» ACTION ITEM: Starting with the line that mentions "constant-volume specific heat (Cv, 298 K): 0.352", repeat each line verbatim until the entries end, both ends included.

[Opening RECORDS SUPPLIED section]

Simulation summary

CaCd2As2 (P-3m1)
functional: r2SCAN meta-GGA
largest phonon frequency in the Brillouin zone: 221 cm^-1
highest long-wavelength LO phonon frequency ωLO: 218 cm^-1
mean vibrational frequency: 126 cm^-1
Debye temperature θD from the average phonon frequency: 241 K
width of the widest forbidden frequency range between phonon bands: 21 cm^-1
ZPE: 23.4 meV per atom

CsEuBr3 (No. 62)
functional: r2SCAN+rVV10
largest phonon frequency in the Brillouin zone: 176 cm^-1
highest long-wavelength LO phonon frequency ωLO: 176 cm^-1
mean vibrational frequency: 76 cm^-1
Debye temperature θD from the average phonon frequency: 145 K
width of the widest forbidden frequency range between phonon bands: 17 cm^-1
ZPE: 14.1 meV per atom

Zn4Se3S (R3m)
functional: r2SCAN meta-GGA
largest phonon frequency in the Brillouin zone: 329 cm^-1
highest long-wavelength LO phonon frequency ωLO: 329 cm^-1
mean vibrational frequency: 168 cm^-1
Debye temperature θD from the average phonon frequency: 322 K
width of the widest forbidden frequency range between phonon bands: 0 cm^-1
ZPE: 31.2 meV per atom

Ta3Ge (No. 86)
functional: r2SCAN meta-GGA
largest phonon frequency in the Brillouin zone: 284 cm^-1
mean vibrational frequency: 157 cm^-1
Debye temperature θD from the average phonon frequency: 302 K
width of the widest forbidden frequency range between phonon bands: 41 cm^-1
ZPE: 29.2 meV per atom
constant-volume specific heat (Cv, 298 K): 0.153 J g⁻¹ K⁻¹

CaAl12O19 (No. 186)
functional: r2SCAN meta-GGA
largest phonon frequency in the Brillouin zone: 923 cm^-1
highest long-wavelength LO phonon frequency ωLO: 923 cm^-1
mean vibrational frequency: 484 cm^-1
Debye temperature θD from the average phonon frequency: 928 K
width of the widest forbidden frequency range between phonon bands: 17 cm^-1
ZPE: 90.0 meV per atom

TlBiP2S6 (No. 4)
functional: r2SCAN meta-GGA
largest phonon frequency in the Brillouin zone: 658 cm^-1
highest long-wavelength LO phonon frequency ωLO: 658 cm^-1
mean vibrational frequency: 228 cm^-1
Debye temperature θD from the average phonon frequency: 438 K
width of the widest forbidden frequency range between phonon bands: 76 cm^-1
ZPE: 42.5 meV per atom

Sr2FeH6 (Fm-3m)
functional: r2SCAN meta-GGA
largest phonon frequency in the Brillouin zone: 1668 cm^-1
mean vibrational frequency: 770 cm^-1
Debye temperature θD from the average phonon frequency: 1477 K
width of the widest forbidden frequency range between phonon bands: 496 cm^-1
ZPE: 143.2 meV per atom
constant-volume specific heat (Cv, 298 K): 0.439 J g⁻¹ K⁻¹

Er2ZnS4 (Pnma)
functional: r2SCAN meta-GGA
largest phonon frequency in the Brillouin zone: 373 cm^-1
mean vibrational frequency: 188 cm^-1
Debye temperature θD from the average phonon frequency: 361 K
width of the widest forbidden frequency range between phonon bands: 14 cm^-1
ZPE: 35.0 meV per atom
constant-volume specific heat (Cv, 298 K): 0.304 J g⁻¹ K⁻¹

MgV(CO3)2 (R-3)
functional: r2SCAN+U
largest phonon frequency in the Brillouin zone: 1573 cm^-1
highest long-wavelength LO phonon frequency ωLO: 1573 cm^-1
mean vibrational frequency: 592 cm^-1
Debye temperature θD from the average phonon frequency: 1135 K
width of the widest forbidden frequency range between phonon bands: 327 cm^-1
ZPE: 110.1 meV per atom

SrSc(BO3)2 (No. 148)
functional: r2SCAN meta-GGA
remark: may be too low, without LO-TO splitting
largest phonon frequency in the Brillouin zone: 1242 cm^-1

AgTiF6 (No. 2)
functional: r2SCAN meta-GGA
largest phonon frequency in the Brillouin zone: 729 cm^-1
highest long-wavelength LO phonon frequency ωLO: 729 cm^-1
mean vibrational frequency: 274 cm^-1
Debye temperature θD from the average phonon frequency: 525 K
width of the widest forbidden frequency range between phonon bands: 0 cm^-1
ZPE: 50.9 meV per atom

Sr2ZnAs2 (No. 72)
functional: r2SCAN+rVV10
largest phonon frequency in the Brillouin zone: 224 cm^-1
highest long-wavelength LO phonon frequency ωLO: 219 cm^-1
mean vibrational frequency: 127 cm^-1
Debye temperature θD from the average phonon frequency: 244 K
width of the widest forbidden frequency range between phonon bands: 0 cm^-1
ZPE: 23.7 meV per atom

Ba2PtSe (No. 166)
functional: r2SCAN+rVV10
largest phonon frequency in the Brillouin zone: 169 cm^-1
highest long-wavelength LO phonon frequency ωLO: 166 cm^-1
mean vibrational frequency: 83 cm^-1
Debye temperature θD from the average phonon frequency: 160 K
width of the widest forbidden frequency range between phonon bands: 0 cm^-1
ZPE: 15.5 meV per atom

Cu3SbSe4 (No. 215)
functional: r2SCAN meta-GGA
largest phonon frequency in the Brillouin zone: 212 cm^-1
mean vibrational frequency: 134 cm^-1
Debye temperature θD from the average phonon frequency: 257 K
width of the widest forbidden frequency range between phonon bands: 0 cm^-1
ZPE: 25.0 meV per atom
constant-volume specific heat (Cv, 298 K): 0.305 J g⁻¹ K⁻¹
measured: Cu3SbSe4 (I-42m): Debye temperature 238 K (polycrystal, 96.6% dense, from elastic constants, from sound velocities measured at room temperature)

MnPt3O6 (No. 65)
functional: r2SCAN+U
largest phonon frequency in the Brillouin zone: 752 cm^-1
mean vibrational frequency: 385 cm^-1
Debye temperature θD from the average phonon frequency: 739 K
width of the widest forbidden frequency range between phonon bands: 19 cm^-1
ZPE: 71.7 meV per atom
constant-volume specific heat (Cv, 298 K): 0.249 J g⁻¹ K⁻¹

Magnéli phase V3O5 (No. 13)
functional: r2SCAN+U
largest phonon frequency in the Brillouin zone: 750 cm^-1
mean vibrational frequency: 390 cm^-1
Debye temperature θD from the average phonon frequency: 749 K
width of the widest forbidden frequency range between phonon bands: 27 cm^-1
ZPE: 72.6 meV per atom
constant-volume specific heat (Cv, 298 K): 0.634 J g⁻¹ K⁻¹

LaTeO4F (No. 12)
functional: r2SCAN meta-GGA
largest phonon frequency in the Brillouin zone: 903 cm^-1
highest long-wavelength LO phonon frequency ωLO: 903 cm^-1
mean vibrational frequency: 312 cm^-1
Debye temperature θD from the average phonon frequency: 599 K
width of the widest forbidden frequency range between phonon bands: 303 cm^-1
ZPE: 58.1 meV per atom

FeCl2·2H2O (No. 12)
functional: r2SCAN+U+rVV10
remark: has imaginary modes
largest phonon frequency in the Brillouin zone: 3644 cm^-1
highest long-wavelength LO phonon frequency ωLO: 3644 cm^-1

DyAl3 (No. 166)
functional: r2SCAN meta-GGA
largest phonon frequency in the Brillouin zone: 321 cm^-1
mean vibrational frequency: 211 cm^-1
Debye temperature θD from the average phonon frequency: 405 K
width of the widest forbidden frequency range between phonon bands: 21 cm^-1
ZPE: 39.2 meV per atom
constant-volume specific heat (Cv, 298 K): 0.373 J g⁻¹ K⁻¹

Ba4CoNbO8 (No. 65)
functional: r2SCAN+U
largest phonon frequency in the Brillouin zone: 738 cm^-1
mean vibrational frequency: 268 cm^-1
Debye temperature θD from the average phonon frequency: 514 K
width of the widest forbidden frequency range between phonon bands: 54 cm^-1
ZPE: 49.8 meV per atom
constant-volume specific heat (Cv, 298 K): 0.357 J g⁻¹ K⁻¹

AgCo5S8 (No. 216)
functional: r2SCAN meta-GGA
largest phonon frequency in the Brillouin zone: 432 cm^-1
mean vibrational frequency: 257 cm^-1
Debye temperature θD from the average phonon frequency: 493 K
width of the widest forbidden frequency range between phonon bands: 28 cm^-1
ZPE: 47.8 meV per atom
constant-volume specific heat (Cv, 298 K): 0.461 J g⁻¹ K⁻¹

pyrite-type MgSe2
functional: r2SCAN meta-GGA
largest phonon frequency in the Brillouin zone: 296 cm^-1
highest long-wavelength LO phonon frequency ωLO: 296 cm^-1
mean vibrational frequency: 170 cm^-1
Debye temperature θD from the average phonon frequency: 327 K
width of the widest forbidden frequency range between phonon bands: 61 cm^-1
ZPE: 31.7 meV per atom

Tl3PO4 (No. 173)
functional: r2SCAN meta-GGA
largest phonon frequency in the Brillouin zone: 1027 cm^-1
highest long-wavelength LO phonon frequency ωLO: 1027 cm^-1
mean vibrational frequency: 321 cm^-1
Debye temperature θD from the average phonon frequency: 616 K
width of the widest forbidden frequency range between phonon bands: 325 cm^-1
ZPE: 59.7 meV per atom

Sr2CoTaO6 (No. 225)
functional: r2SCAN+U
largest phonon frequency in the Brillouin zone: 866 cm^-1
mean vibrational frequency: 344 cm^-1
Debye temperature θD from the average phonon frequency: 660 K
width of the widest forbidden frequency range between phonon bands: 102 cm^-1
ZPE: 64.0 meV per atom
constant-volume specific heat (Cv, 298 K): 0.379 J g⁻¹ K⁻¹

CaBi2O5 (No. 63)
functional: r2SCAN meta-GGA
remark: has imaginary modes; may be too low, without LO-TO splitting
largest phonon frequency in the Brillouin zone: 573 cm^-1

BiMnSbO6 (P-31c)
functional: r2SCAN+U
largest phonon frequency in the Brillouin zone: 696 cm^-1
mean vibrational frequency: 371 cm^-1
Debye temperature θD from the average phonon frequency: 711 K
width of the widest forbidden frequency range between phonon bands: 59 cm^-1
ZPE: 68.9 meV per atom
constant-volume specific heat (Cv, 298 K): 0.348 J g⁻¹ K⁻¹

ordered CuIn0.5Ga0.5Te2 (No. 82)
functional: r2SCAN+rVV10
largest phonon frequency in the Brillouin zone: 208 cm^-1
highest long-wavelength LO phonon frequency ωLO: 207 cm^-1
mean vibrational frequency: 125 cm^-1
Debye temperature θD from the average phonon frequency: 240 K
width of the widest forbidden frequency range between phonon bands: 0 cm^-1
ZPE: 23.3 meV per atom

Ba2CuO2Se (No. 123)
functional: r2SCAN meta-GGA
remark: may be too low, without LO-TO splitting
largest phonon frequency in the Brillouin zone: 439 cm^-1

Cu3NbSeS3 (No. 160)
functional: r2SCAN meta-GGA
largest phonon frequency in the Brillouin zone: 437 cm^-1
highest long-wavelength LO phonon frequency ωLO: 437 cm^-1
mean vibrational frequency: 199 cm^-1
Debye temperature θD from the average phonon frequency: 382 K
width of the widest forbidden frequency range between phonon bands: 101 cm^-1
ZPE: 37.0 meV per atom

ZnAl2TeSe3 (No. 1)
functional: r2SCAN+rVV10
largest phonon frequency in the Brillouin zone: 388 cm^-1
highest long-wavelength LO phonon frequency ωLO: 387 cm^-1
mean vibrational frequency: 187 cm^-1
Debye temperature θD from the average phonon frequency: 360 K
width of the widest forbidden frequency range between phonon bands: 89 cm^-1
ZPE: 34.9 meV per atom

Y6Al2O (No. 225)
functional: r2SCAN meta-GGA
largest phonon frequency in the Brillouin zone: 357 cm^-1
mean vibrational frequency: 155 cm^-1
Debye temperature θD from the average phonon frequency: 298 K
width of the widest forbidden frequency range between phonon bands: 114 cm^-1
ZPE: 28.9 meV per atom
constant-volume specific heat (Cv, 298 K): 0.352 J g⁻¹ K⁻¹

Rb4MnBr6 (R-3c)
functional: r2SCAN+U+rVV10
largest phonon frequency in the Brillouin zone: 173 cm^-1
highest long-wavelength LO phonon frequency ωLO: 173 cm^-1
mean vibrational frequency: 87 cm^-1
Debye temperature θD from the average phonon frequency: 166 K
width of the widest forbidden frequency range between phonon bands: 6 cm^-1
ZPE: 16.1 meV per atom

[Closing RECORDS SUPPLIED section]

» SOLUTION FOR THIS PROBLEM:
constant-volume specific heat (Cv, 298 K): 0.352 J g⁻¹ K⁻¹

Rb4MnBr6 (R-3c)
functional: r2SCAN+U+rVV10
largest phonon frequency in the Brillouin zone: 173 cm^-1
highest long-wavelength LO phonon frequency ωLO: 173 cm^-1
mean vibrational frequency: 87 cm^-1
Debye temperature θD from the average phonon frequency: 166 K
width of the widest forbidden frequency range between phonon bands: 6 cm^-1
ZPE: 16.1 meV per atom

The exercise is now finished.